Short version: The correct use of "Locator/Identifier Separation".
NAT is evil - and incompatible with CEE.
SIP will work fine with CES.
Hi patte,
In "Multiple critiques, choice of single proposal, consensus on
constraints due to voluntary adoption?" you wrote:
> Joel,
>
> I throw some thoughts into the CES/CEE debate - just some observations
> that I think might be interesting to share with you
>
> A CES approach is preserving the hosts and applications, no changes
> needed there, right?
This is correct.
> But this is at the same time the biggest evidence that a CES approach
> is not really a true Identifier/Locator separation architecture -
Yes - Core-Edge Separation architectures do not involve "Locator /
Identifier separation". Please see:
Terminology: Loc/Id sep., LISP, CEE & CES, namespace
http://www.ietf.org/mail-archive/web/rrg/current/msg05858.html
> a CES solution engineers a certain address space (PI) from one
> repository to another, that is, from the DFZ routers' RIB/FIB to a
> mapping database.
Yes - a subset of the global unicast space is "separated" into
a subset known as "edge" space, just for end-user networks, which can
be used by them for portability, multihoming etc. in a highly
scalable fashion. This involves the individual divisions of this
space not being handled by the DFZ routers' RIB/FIB - but by a new
system of ITRs and ETRs, where the ITR tunneling behaviour is
controlled by the destination "edge" address and the results this
brings from a mapping database: basically one or more ETR addresses.
> So why can't you then consider CES as a true
> Identifier/Locator separation architecture?
CES involves separation of a subset of the global unicast space into
the new "edge" subset, and with the remainder being known as "core"
space.
This is not at all separation of Identifiers from Locators. This is
a common error of thought - a mistake I have made in the past too.
The most likely cause of it is the mistaken choice of name for LISP.
Maybe the LISP designers thought that by designing what is now known
as a Core-Edge Separation scheme (like LISP, APT, Ivip etc.) they
were really going to achieve the same things in something like the
same way as true Locator / Identifier Separation architectures such
as HIP, which predate LISP's late 2006 origins.
Just because a Core-Edge Elimination scheme such as HIP uses Locator
/ Identifier Separation to achieve scalable routing goals doesn't
mean that LISP, which uses completely different techniques (Core-Edge
Separation) to also achieve scalable routing, is also a Locator /
Identifier Separation architecture.
Other people have mentioned in the past that LISP is a misnomer. We
need to recognise this very clearly, otherwise it will be impossible
to use the perfectly valid term "Locator / Identifier Separation"
without causing a lot of confusion. It refers to Core-Edge
Elimination - not to Core-Edge Separation.

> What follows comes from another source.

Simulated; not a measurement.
{"formula": "Ag2Ga2Te3Se", "space_group": "C2", "property": "point defect", "of": {"defect": "Ga on Ag's site"}, "method": {"name": "HSE06 supercell at one k-point, with the atoms held where r²SCAN+rVV10 left them after a search in PBEsol, and corrected for its size", "program": "VASP 6.6.1, with our DFT code for the band gap and the permittivities, and pydefect 0.10.1 for the correction", "known_error": "This sort of defect wasn't checked systematically, but donors' levels deeper than 0.1 eV were 0.3 eV from measured ones on average, and anion vacancies' 0.5 eV."}, "notes": ["Charges from +2 to 0 were calculated, in a supercell of 48 atoms whose images lie 11.6 Å apart. There, at one mean-value k-point, away from Γ, VASP relaxed eleven defect structures with PBEsol, and then, with r²SCAN+rVV10, the best at each charge that the defect held. A relaxation stops, often at its first step in the second functional, once it is predicted to gain under 4 meV more in the first or 8 meV in the second, and that gain is counted. One that runs out of steps may have up to 50 meV left. The size correction (after Kumagai and Oba) uses a static permittivity of 11.6 to 12.0 by axis.", "Only the nearest neighbours are listed, so longer bonds may be left out.", "The remaining notes are on the crystal's structure and ground state.", "r²SCAN+rVV10 puts Cu's and Ag's filled d levels too high, so such a compound's gap is typically 0.6 to 1.1 eV too narrow, and can close.", "With spin–orbit coupling a gap in r²SCAN+rVV10 is usually too narrow, so it needn't be nearer the real one than the gap without."], "caution": "Some of these results are doubtful; see the notes after them.", "structure": {"cell": {"a": 13.197, "b": 6.291, "c": 6.198, "beta": 117.02}, "sites": [["Ag", "4c", 0.1179, 0, 0.857], ["Ga", "4c", 0.1218, 0.4778, 0.3822], ["Te", "2a", 0, 0.7118, 0], ["Te", "4c", 0.2499, 0.7345, 0.7341], ["Se", "2b", 0, 0.2663, 0.5]], "relaxed_in": "r²SCAN+rVV10", "starting_structure": "a calculated one from the Open Quantum Materials Database"}, "values": {"host_band_gap_eV": 1.26, "stable_charges": [2, 0], "further_charges_may_be_stable": true, "transition_levels": [{"charges": "+2/0", "above_valence_band_eV": 0.77, "below_conduction_band_eV": 0.49}]}, "ground_state": {"method": "r²SCAN+rVV10", "program": "our DFT code", "energy_above_hull_meV_per_atom": 9, "magnetic_order": "none"}, "notes_on_the_results": {"notes": ["VASP then ran HSE06 on four of the defect's structures and on the perfect cell, with the atoms held. Those are the states that were stable in r²SCAN or might become so, and the hybrid hasn't tested any other charge. The valence-band top is the perfect cell's highest level, moved by r²SCAN's step from its k-point to the true top, and the gap of 1.3 eV is HSE06's by our DFT code. These values leave out spin–orbit coupling, which narrows the ground state's gap by 0.14 eV.", "As the Fermi level rises through the gap, the defect's charge goes from +2 to 0. (+2/0) lies 0.77 eV above the valence-band top and 0.49 eV below the conduction-band bottom. It takes more than one electron at once, but there the charge +1 lies 0.01 eV higher, so near that a negative U isn't shown. No negative state was found to be stable in the gap.", "Counting from the valence-band top, the study from r²SCAN+rVV10's energies, in the same gap, has (+2/+1) at 0.70 eV; (+1/0) at 0.74 eV.", "At a charge of +2, it has 1 Se at 2.52 Å and 3 Te at 2.65 to 2.68 Å, where Ag had 1 Se at 2.65 Å and 3 Te at 2.76 to 2.78 Å. At a charge of 0, it has 1 Se at 2.67 Å and 3 Te at 2.86 to 3.06 Å, where Ag had 1 Se at 2.65 Å and 3 Te at 2.76 to 2.78 Å, and lies 0.8 Å off the site.", "No run was made at a negative charge, since the search stops where PBEsol shows no level of the defect's own for more electrons, so such a state isn't ruled out."]}, "run_times": {"this_property": ["Our DFT code, r²SCAN single point, 2 runs (8 atoms): 12 s (48 k-points) and 27 s (180 k-points) on 4 vCPUs (AMD EPYC).", "Our DFT code, r²SCAN single point with band energies (8 atoms, 120 k-points, bands at 157 k-points): 16 s on 16 vCPUs (AMD EPYC).", "Our DFT code, r²SCAN single point with band energies, 2 runs (8 atoms): 22 s (120 k-points, bands at 5 k-points) and 23 s (75 k-points, bands at 4 k-points) on 4 vCPUs (AMD EPYC).", "Our DFT code, HSE06 single point with band energies (8 atoms, 75 k-points, bands at 1 k-point): 2.2 min on 16 vCPUs (AMD EPYC).", "Our DFT code, HSE06 single point (8 atoms, 75 k-points): 2.1 min on 16 vCPUs (AMD EPYC).", "Our DFT code, r²SCAN DFPT Γ-point phonons, permittivity and Born charges with their ground state (8 atoms, 180 k-points, further k-points of its own for the field's response): 4.6 min on 16 vCPUs (AMD EPYC).", "pydefect, finite-size charge corrections, 14 runs: 2 to 3 s each on 4 vCPUs, summing to 34 s.", "Its runs, timed or not, include those on the perfect crystal, and the semilocal search for the defect's structures."]}}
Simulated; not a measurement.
{"formula": "U4RuPt", "space_group": "P1", "property": "electric field gradients and quadrupole couplings", "method": {"name": "r²SCAN", "program": "our DFT code", "known_error": "In our tests on 74 crystals, none a known magnet or with a U, 83 quadrupole couplings lay typically 10% from the measured ones, but small ones can be far off, and in four salts with nearly degenerate d orbitals Fe's Mössbauer splittings were mostly 1.6 to 3 times too large."}, "notes": ["The gradients are for atoms at rest. Vzz is the tensor's principal value of largest size. A coupling is the size of eQVzz/h, for the isotope's tabulated quadrupole moment Q (Stone, IAEA, INDC(NDS)-0833, 2021). A site's number counts its element's sites in the structure's order. The gradients are calculated with harder PAW data than usual, which can change the gradients at elements other than Pt by about a tenth.", "Spin–orbit coupling is left out, which can move the gradients at and beside U and Pt. In our tests it moved some heavy elements' by next to nothing, and Bi's in Bi₂Se₃ by over half.", "The gradient at Pt is what is left of large parts that cancel. In our repeats of gradients over 0.3 × 10²¹ V/m² that passed our other checks, our DFT code's and VASP's sizes differed by over a quarter at 3 of 36 sites of Pd and 12 of 55 of Pt.", "The gradients are those of the magnetic state, whose order, uneven filling of the orbitals or slight distortion can give a site a gradient or an asymmetry that the structure's symmetry forbids. Where it makes a site's atoms differ, the largest is given. An NQR line leaves out the hyperfine field of that order, which would split it.", "The remaining notes are on the crystal's structure and ground state.", "A partly filled 5f shell has several states in r²SCAN, and a calculation can end in one that is up to 0.1 eV per atom above the lowest, with another gap and another ranking of the magnetic orders. In our tests, r²SCAN's volumes for metals with moments on uranium ran from 4% too small to 7% too large.", "DFT can miss strong correlation in the 5f bands of uranium, so the real states at the Fermi level may be quite different.", "r²SCAN can give a metal moments that are too large, or that the real one lacks, and can choose the wrong order."], "caution": "Some of these results are doubtful; see the notes after them.", "values": {"sites": {"U1": {"Vzz_1e21_V_per_m2": null}, "U2": {"Vzz_1e21_V_per_m2": null}, "U3": {"Vzz_1e21_V_per_m2": null}, "U4": {"Vzz_1e21_V_per_m2": null}, "Ru": {"Vzz_1e21_V_per_m2": 7.7, "asymmetry": 0.83, "isotope": "101Ru", "quadrupole_coupling_size_MHz": 85.6, "highest_NQR_line_MHz": 23.3}}}, "structure": {"cell": {"a": 4.514, "b": 5.309, "c": 5.378, "alpha": 80.76, "beta": 69.87, "gamma": 78.68}, "sites": [["U", "1a", 0, 0, 0], ["U", "1a", 0.0673, 0.592, 0.5639], ["U", "1a", 0.3193, 0.0169, 0.3219], ["U", "1a", 0.4135, 0.5853, 0.8565], ["Ru", "1a", 0.6501, 0.1045, 0.6682], ["Pt", "1a", 0.7504, 0.4812, 0.2293]], "relaxed_in": "r²SCAN", "starting_structure": "a calculated one from the Alexandria database"}, "ground_state": {"method": "r²SCAN", "program": "our DFT code", "energy_above_hull_meV_per_atom": 51, "magnetic_order": "antiferromagnetic", "kind_of_order_is_decided_in_this_method": false}, "notes_on_the_results": {"notes": ["In 10²¹ V/m², Vzz comes out as −43.5 (asymmetry 0.65) at U1, +27.1 (asymmetry 0.97) at U2, +26.7 (asymmetry 0.85) at U3 and −37.2 (asymmetry 0.64) at U4. That isn't given as a value, since the f shell may be partly filled, and this calculation can't be relied on for which of its orbitals are filled.", "By Löwdin's projections, Pt's d orbitals hold 8.64 electrons, and dxy + dx²−y² − (dxz + dyz)/2 − dz² is +0.03, with z along the axis of Vzz. These counts move charge from anions to cations, so they compare only between sites with like neighbours, and to about 0.03 electron. A positive imbalance makes Vzz more positive, but uneven p orbitals, which aren't counted, often outweigh it.", "At Ru, a coarser mesh of k-points may change the gradient by up to a quarter, or by 0.04 × 10²¹ V/m² where it is small.", "Where the asymmetry is near 1, Vzz's sign and axis say little.", "The remaining notes are on the crystal's structure and ground state.", "The ground state's moments on uranium are the spins alone, without the orbital moments that spin–orbit coupling brings. The real moments on uranium, and their order, may be quite different, and in many such metals they vanish.", "The magnetic order is undecided, since the lowest states are too close to rank with confidence."]}, "run_times": {"this_property": ["Our DFT code, r²SCAN single point with electric field gradients (12 atoms, 770 k-points, spin-polarised, 800 eV cutoff): 39 min on 32 vCPUs (Intel Xeon).", "Our DFT code, r²SCAN single point with electric field gradients (12 atoms, 396 k-points, spin-polarised, 800 eV cutoff): 61 min on 16 vCPUs (Intel Xeon).", "Our DFT code, r²SCAN single point (12 atoms, 432 k-points, spin-polarised): 8.6 min on 16 vCPUs (Intel Xeon).", "Together these used 39 vCPU-hours."]}}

These CEE and CES terms are more recent - the last two years or so, I
think. I think the most important document which uses these terms is:
Towards a Future Internet Architecture: Arguments for Separating
Edges from Transit Core
Dan Jen, Lixia Zhang, Lan Wang, Beichuan Zhang
http://conferences.sigcomm.org/hotnets/2008/papers/18.pdf
This argues the superiority of CES over CEE. Please also see a
message I just wrote:
CES & CEE are completely different (graphs)
http://www.ietf.org/mail-archive/web/rrg/current/msg05865.html
> We know that there are overloaded applications, which are carrying
> Identifier&Locator information in there headers&payload. You can
> detect them by forcing them to traverse a NAT device - two most common
> applications that I can think of is IPsec and SIP. These protocols
> will work nicely in a CES approach but in a CEE where a true
> Identifier/Locator separation is applied you get into trouble.
You correctly state that CEE is Locator/Identifier separation.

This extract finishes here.